When you’re developing applications for a fortune 50 company, you’re bound to run into a problem with their security focused IT department. Recently, I was having trouble deploying a rails application to a server that was sitting behind a proxy. I tried to solve the problem by changing bundler, then by reconfiguring capistrano, but those were both dead ends.
Setup Your $http_proxy
I thought that I could edit my .gemrc and that bundler would use those settings, but that didn’t work. I had been installing gems by using the --http-proxy flag so it seemed like that would work. I had also been contacting the outside world (for git and other things) by setting the http_proxy environment variable, but I was doing so manually each time I needed it, rather than setting it up in my shell’s rc file. Here’s how I fixed it.
This assumes that the shell you’re editing belongs to the user that deploys the application in capistrano.
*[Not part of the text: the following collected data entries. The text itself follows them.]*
{"formula": "YIn on CdSe(10-10)", "xc": "ML-r²SCAN", "γ_int [J m⁻²]": -1.56}
{"formula": "YCuS₂(001) [Pnma] grown on SrIn₂P₂(0001) [P6₃/mmc]", "xc": "ML-r2SCAN+rVV10", "remark": "this method failed a lab check", "interfacial work of separation [J m⁻²]": 0.90}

| crystal | space group | case | method | remark | result |
|---|---|---|---|---|---|
| K2CuPt2O6 | C2/m | (20-1) surface, from the bulk band edges | ML-DFT-HSE06 | - | ionization energy 4.78 eV |
| Ba2GeS4 | I-4 | - | ML-DFT-HSE06 | - | estimated band gap 3.55 eV |
| LiFeTiO4 | No. 74 | - | ML-r2SCAN+U | - | formation energy -2.54 eV/atom |
| TiTaF7 | No. 4 | - | ML-r2SCAN+U | - | shear modulus 25.3 GPa |
| C6Cu2F12 | P21/c | (011) surface | ML-DFT-r2SCAN | - | ionization energy 7.04 eV |
| Pt3Se2 | No. 155 | - | ML-PBEsol+SOC | - | phonon-limited resistivity at 300 K 20.2 μΩ cm |
| strontium in copper at 600 K | - | - | ML-DFT-r2SCAN | - | free energy of segregation to grain boundaries -1.97 eV |
| In2W3O12 | P213 | - | ML-DFT-r2SCAN | - | formation energy -2.14 eV/atom |
| Ca5Nb9In4Cu2 | No. 47 | - | ML-DFT-r2SCAN | - | estimated band gap 0.00 eV |
| interface of PbTiO3 with NaNbO3, coherently strained to (001)-oriented YAl0.25Lu0.75O3 | - | - | an ML model of a dielectric-dependent hybrid+SOC | this method failed a lab check | electron barrier from the first layer into the second -0.18 eV |
| cuprous aluminate | No. 65 | - | ML-DFT-r2SCAN | - | static dielectric constant 8.6 |
| MnSi8As7S8 | No. 1 | (010) slab, from the bulk band edges | ML-DFT-r2SCAN | - | ionization energy 5.63 eV |
| NaCuZr2F11 | No. 2 | - | ML-DFT-r2SCAN | - | mean electron effective mass 30 m_e |
| Cu2Sn3Nb2O12 | No. 2 | - | ML-DFT-HSE06 | - | static dielectric constant 17.9 |
| GaSb (001) covered by VPt3 | - | - | ML-DFT-r2SCAN | - | interface energy 0.15 J/m² |
| film of Ag3Zr on Al2O3 | - | - | ML-DFT-r2SCAN | a learned potential made the glass; this method failed a lab check | effective work function 3.94 eV |
| bilayer SnP | - | - | ML-r2SCAN+rVV10 | this method failed a lab check | work of separation 0.364 J/m² |
| interface of Si with GaP0.4375As0.5625, coherently strained to (001)-oriented GaAs | - | - | ML-HSE06+SOC | this method failed a lab check | hole barrier from the first layer into the second 0.02 eV |
| ruthenium monosilicide | No. 198 | Al_Si center | ML-r2SCAN with HSE06 band edges | further charges may be stable | transition level above valence band (0/-1) 0.00 eV |
| ruthenium in iridium at 400 K | - | - | ML-DFT-r2SCAN | - | free energy of segregation to grain boundaries -0.10 eV |
| PrCoSi | No. 129 | - | ML-DFT-r2SCAN | - | bulk modulus 63 GPa |
| H-terminated diamond (111) covered by TiNi2Ga | - | - | ML-r2SCAN with HSE06 band edges | this method failed a lab check | electron barrier 4.78 eV |
| Pmc21 AlInN2(010) [wurtzite (10-10)] on Fd-3m C(111) | - | - | ML-r2SCAN+rVV10 with HSE06 band edges | - | valence offset (film less substrate) -0.39 eV |
| amorphous zinc zirconium oxide (Zn0.87Zr0.13O1.13) | - | - | ML-r2SCAN+rVV10 | a learned potential made the glass | density 5.53 g/cm³ |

Estimates, from a fitted model

Columns: ML-estimated fundamental gap [eV]; ML-estimated volume per atom [Å³]; ML-estimated enthalpy of formation ΔH_f [eV/atom]; ML-estimated Debye temperature [K]
Ga1.3Sb0.7Se0.15 = 0.60 24.6 -0.24 236
Sr0.4Eu0.6TiO3 = 1.92 12.03 -3.46 530
NbNi2N3 = 1.07 10.04 -0.45 503
HoB66 = 0.92 7.68 -0.13 1177
CdCu2SiTe4 = 1.43 27.4 -0.24 205
PrBe3P3 (P63/mmc, #194) = 0.45 15.80 -0.80 508
NaLiCdIr2S5 = 1.13 18.27 -0.76 251
Pb0.4Ca0.3Sr0.3Mo0.9S0.1O4 = 3.45 14.17 -2.26 316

Within ML-r2SCAN meta-GGA, the a-SiO$_2$/Ag$_3$Nb interface (remark: a learned potential made the glass; this method failed a lab check) is found to have an effective metal work function of 3.9 eV.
A fitted model's guesses for possibly hypothetical materials:

NaMn3Fe6Si4 in I-4m2 by ML-r2SCAN -> bulk modulus 101 GPa
C7H7ClN2 in Cc by ML-r2SCAN+rVV10 -> bulk modulus 13 GPa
{"formula": "LaHf₃Co₂Ni₁₅", "sg": "P4₂mc", "xc": "ML-r2SCAN meta-GGA", "resistivity times mean free path along best axis [×10⁻¹⁶ Ω m²]": 19.1}
{"formula": "Ni2Be8Al", "sg": "Pbcm", "xc": "ML-r2SCAN meta-GGA", "resistivity times mean free path along best axis [×10⁻¹⁶ Ω m²]": 13.3}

Properties predicted by machine learning for real and hypothetical materials.

According to ML-r2SCAN+U, monoclinic RbLiTiNiO4 (Cm) has a mh of 5 mₑ. At the ML-r2SCAN+U level, MgTi11O20 (Pm) shows a mh of 13 mₑ.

Learned estimates of DFT results for materials that may not exist.

We ran ML-r2SCAN meta-GGA on Mg2NiWO6 [P21/c] and found that its formation energy is -2.35 eV atom⁻¹.
When Ca2Er3Se6 [C2/m] is calculated with ML-r2SCAN+rVV10 (remark: 4f levels left out), the estimated energy band gap is 0.00 eV.
When Co3Ni3IrRh [Imma] is calculated with ML-r2SCAN meta-GGA, the formation energy is 0.02 eV atom⁻¹.
When the (001) surface of MgCrO4 [P-1] is calculated with ML-r2SCAN meta-GGA, the surface energy per unit area is 0.42 J m-2.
Machine-learning estimates for possibly hypothetical materials (not simulated directly):

compound & symmetry & method & modulus of rigidity (G) [GPa] \\
\hline
Mn-Zn-Ni-Os compound MnZn$_4$Ni$_{14}$Os & P6$_3$/mmc & ML-DFT-r2SCAN & 83 \\
Li$_2$Sn$_2$Te$_7$W$_6$ & P$\bar{4}$2m & ML-r²SCAN+D4 & 19.3 \\
Ti$_2$CoAl$_2$Si (titanium cobalt aluminum silicide) & Cmcm & ML-DFT-r2SCAN & 99 \\
Mn-Ir-Ga compound MnIr$_2$Ga$_2$ & P$\bar{3}$m1 & ML-DFT-r2SCAN & 57 \\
{"compound": "NiReMo3Ta3", "space_group": "Ia-3", "method": "ML-r²SCAN", "rigidity modulus [GPa]": 111}
{"compound": "monolayer ZrS3 on HfN(100)", "method": "ML-r2SCAN+rVV10 with HSE06 band edges", "remark": "this method failed a lab check", "electron injection barrier [eV]": 0.14}
{"compound": "Ga-Ge-As metallic glass (6 at.% Ge and 5 at.% As, balance Ga)", "method": "an ML model of a learned potential", "density (d) [g cm⁻³]": 4.75}
{"compound": "Al3YN4", "space_group": "Cm", "system": "substitutional Mg impurity at the Y site", "method": "ML-r2SCAN with HSE06 band edges", "remark": "further charges may be stable", "ε(−/0) − Ev [eV]": 1.28}
{"compound": "YNi2 (100) on a Bi2MgO6 (110) substrate", "method": "ML-r2SCAN+rVV10", "remark": "this method failed a lab check", "separation work [J/m^2]": 6.14}
{"compound": "Ga0.5Al0.5As/Sn0.125Si0.875 heterostructure on a (001) Si0.875Ge0.125 substrate", "method": "ML-HSE06 + SOC", "remark": "this method failed a lab check", "VBO (Al0.5Ga0.5As relative to Si0.875Sn0.125) [eV]": -0.29}
{"compound": "Sn3ReCaK6Cl18", "space_group": "P2_1", "method": "ML-r2SCAN+rVV10", "conduction-band effective mass [m₀]": 11.8}
{"compound": "W", "space_group": "Pm-3n", "system": "isolated Y impurity", "method": "ML-r²SCAN", "impurity solution energy relative to its pure element [eV]": 2.91}
{"compound": "GaCuTe2", "space_group": "I-42d", "system": "neutral Te-site vacancy, μ_Te at the Te-rich limit", "method": "ML-r²SCAN", "E_f [eV]": 2.73}
{"compound": "NiCoZn (211)", "space_group": "Imma", "method": "ML-r²SCAN", "WF [eV]": 4.58}
{"compound": "Rh3Cu2Ga4In3Mg21", "space_group": "C2/m", "method": "ML-r²SCAN", "bulk elastic modulus [GPa]": 58}
{"compound": "P-3m1 CaCd2P2(0001) on R-3m RbSmO2(0001)", "method": "ML-r2SCAN+rVV10 with HSE06 band edges", "remark": "4f levels left out", "VBO (CaCd2P2 relative to RbSmO2) [eV]": -0.59}
{"compound": "Bi2Se3", "space_group": "C2/m", "system": "substitutional As impurity at the Se site, growth conditions most conducive to defect formation", "method": "ML-r2SCAN+rVV10 with HSE06 band edges", "remark": "further charges may be stable", "ΔHf (EF = E_VBM + Eg/2) [eV]": 0.82}
{"compound": "a-Si:H (28 at.% H, mass density 1.854 g cm⁻³)", "method": "ML-r²SCAN", "remark": "a learned potential made the glass", "zero-frequency dielectric constant": 10.6}
{"compound": "K4ZrO4", "space_group": "P-1", "system": "(110) surface", "method": "ML-r²SCAN", "γ_surf [J/m^2]": 0.37}
{"compound": "CuI in bilayer form", "method": "ML-r2SCAN+rVV10", "remark": "this method failed a lab check", "interfacial work of separation [J/m^2]": 0.255}
{"compound": "Pd2EuP2", "space_group": "I4/mmm", "method": "ML-r²SCAN", "enthalpy of formation [eV per atom]": -0.98}
{"compound": "Re (0001)/Ta2Si (101)", "method": "ML-r2SCAN+rVV10", "remark": "this method failed a lab check", "ideal work of separation (W_sep) [J/m^2]": 5.00}
{"compound": "a-HfON (39.6 at.% Hf, 23 at.% O and 37.5 at.% N)", "method": "ML-r²SCAN", "remark": "a learned potential made the glass", "zero-frequency dielectric constant": 25.9}
{"compound": "OsCa2Na3O6", "space_group": "C2/m", "method": "ML-r²SCAN", "effective mass (holes) [m₀]": 7.8}
{"compound": "Hg4Sc3B4 (10-11)", "space_group": "P-3m1", "method": "ML-r²SCAN", "WF [eV]": 3.91}
{"compound": "Ni(001) on Ta2O5(111) (B-type pentoxide structure)", "method": "ML-r2SCAN+rVV10 with HSE06 band edges", "electron injection barrier [eV]": 1.11}
{"compound": "Ru10Ir2Sc6Zr3Ba3", "space_group": "C2/m", "method": "ML-r²SCAN", "plasma energy [eV]": 3.18}
{"compound": "Ge(CO3)2", "space_group": "Pa-3", "method": "ML-HSE", "electronic part of the relative permittivity (εel)": 2.67}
Within ML-r2SCAN, Ti₃CrZn₂ (space group P-3m1, No. 164) is found to have a Drude plasma energy ħΩ_p of 2.44 eV. Within ML-r2SCAN+U, Ni₃GeV₄O₁₆ (space group C2/m, No. 12) is found to have a shear modulus G of 58 GPa. Na₃B₇O₁₂ (space group F-43c, No. 219) was studied in ML-r2SCAN, where its effective mass of electrons equals 0.64 m0. AlP(100) (F-43m) on top of Ta₂O₅(110) (C2/c), coincidence cell 2 was studied in ML-r2SCAN+rVV10 with HSE06 band edges, where its VBM of AlP relative to Ta₂O₅ equals 2.85 eV. Within ML-r2SCAN, KYTiO₄ (space group P4/nmm, No. 129) is found to have a hole mass of 3.9 m0. Within ML-r2SCAN+rVV10, the (01-111) surface of Sb₂S₃ (antimony sulfide) (space group R-3m, No. 166) (from the bulk band edges) is found to have an IP of 5.01 eV. Within ML-r2SCAN+U, Sr₂NiRuO₆ (space group Fm-3m, No. 225) is found to have a shear modulus G of 72 GPa. Within ML-r2SCAN+rVV10 with HSE06 band edges, monolayer PdS2 on NiSi2(110) (remark: this method failed a lab check) is found to have a φ_Bn of 0.68 eV.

| Formula | Space group | Case | Theory | Remark | Result |
|---|---|---|---|---|---|
| Li-Mg-In compound Li3Mg2In3 | P-4m2 | neutral point defect V_Mg, Mg-rich | ML-r2SCAN meta-GGA | - | ΔE_f 0.76 eV |
| amorphous Ta56Si33Hf11 oxide | - | - | ML-r2SCAN with HSE06's shift | a learned potential made the glass; this method failed a lab check | predicted E_Tauc 4.96 eV |
| TiN(001)/YVO4(110) (zircon type) | - | - | ML-r2SCAN+rVV10 with HSE06 band edges | - | n-SBH 0.21 eV |
| amorphous As10In14Se76 | - | - | ML-r2SCAN with HSE06's shift | a learned potential made the glass; this method failed a lab check | predicted E_Tauc 1.34 eV |
| Co-Fe-Al compound CoFe2Al2 | C2/m | - | ML-r2SCAN meta-GGA | - | shear elastic modulus 81 GPa |
| TaRu on a Si(111) substrate, with segregated Sn | - | - | ML-r2SCAN meta-GGA | - | interfacial energy per unit area (γ_int) 0.05 J m-2 |
| GeCa3O4 | I-42m | - | ML-r2SCAN meta-GGA | - | shear elastic modulus 35.9 GPa |
| tetragonal Ba2Nb5O9(001)/Al(111) (Fd-3m) contact | - | - | ML-r2SCAN+rVV10 with HSE06 band edges | this method failed a lab check | n-SBH 0.71 eV |
| Al7V7Se11S29 | Cmc21 | - | ML-r2SCAN+rVV10 | - | CBM effective mass 7.0 m₀ |
| YGa7N8 (yttrium gallium nitride) | Cm | point defect C_N, in the growth environment that most promotes this defect | ML-r2SCAN with HSE06 band edges | further charges may be stable | midgap formation energy 1.76 eV |
| amorphous Ga0.6Ge0.4O1.7 on InAlAs2 | - | - | ML-r2SCAN with hybrid band edges | a learned potential made the glass; this method failed a lab check | electron injection barrier -0.03 eV |
| Nd-Ru-Al compound Nd2Ru3Al9 | Cmcm | Al–Ru antisite pair, charge: 0 | ML-r2SCAN meta-GGA | - | formation energy of a pair of neighbouring anti-site defects 1.44 eV |
| CrSnF7 (chromium tin fluoride) | Pnma | - | ML-r2SCAN+U and HSE06 | - | static relative permittivity 5.60 |
| Ba(AsF6)F | P-1 | point defect K_Ba | ML-r2SCAN with HSE06 band edges | further charges may be stable | trap level E_t − E_v (0/-1) 2.02 eV |
| Y6Sc3GaSiPd4Pt | C2/m | - | ML-r2SCAN meta-GGA | - | E_form -0.84 eV per atom |
| Y6AlGe | Amm2 | - | ML-r2SCAN meta-GGA | - | plasma frequency ω_p 1.60 eV |
| amorphous Si0.9Al0.1O1.19N0.51/GaN | - | - | ML-r2SCAN with hybrid band edges | a learned potential made the glass; this method failed a lab check | electron injection barrier 3.38 eV |
| ScAu on β-Ga2O3(001) | - | - | ML-r2SCAN meta-GGA | - | interfacial energy per unit area (γ_int) -3.58 J m-2 |
| Na(110) on AlF3(10−10) (rhombohedral trifluoride structure) | - | - | ML-r2SCAN+rVV10 with HSE06 band edges | - | n-SBH 1.83 eV |
| KNdSiS4 | P21 | - | ML-r2SCAN and r2SCAN+rVV10 | - | ε_∞ 4.39 |
| Sc-Pd-Sn compound Sc5Pd4Sn | P4/mmm | (112) surface plane | an ML model of the study of adsorption in HSE06 (starting from r2SCAN's structures) | - | O adsorption energy (HSE06) -2.54 eV |
| amorphous Sr0.6Ga0.4O1.4/GaN | - | - | ML-r2SCAN with hybrid band edges | a learned potential made the glass; this method failed a lab check | electron injection barrier 1.28 eV |
| MgIr2 on a GaAs(001) substrate | - | - | ML-r2SCAN meta-GGA | - | interfacial energy per unit area (γ_int) 0.65 J m-2 |
| Hf2Ni on Ge(001) | - | - | ML-r2SCAN with HSE06 band edges | this method failed a lab check | n-SBH 0.46 eV |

1. Add the http_proxy to your shell’s rc file
# bash export http_proxy=http://proxy.example.com:8080 #tcsh setenv http_proxy http://proxy.example.com:8080
2. Ensure that when you create a new session, the http_proxy environment variable is actually set
$> echo $http_proxy http://proxy.example.com:8080
Now, when you deploy with capistrano, the bundle command will the proxy that’s setup and communication with your gem sources won’t timeout.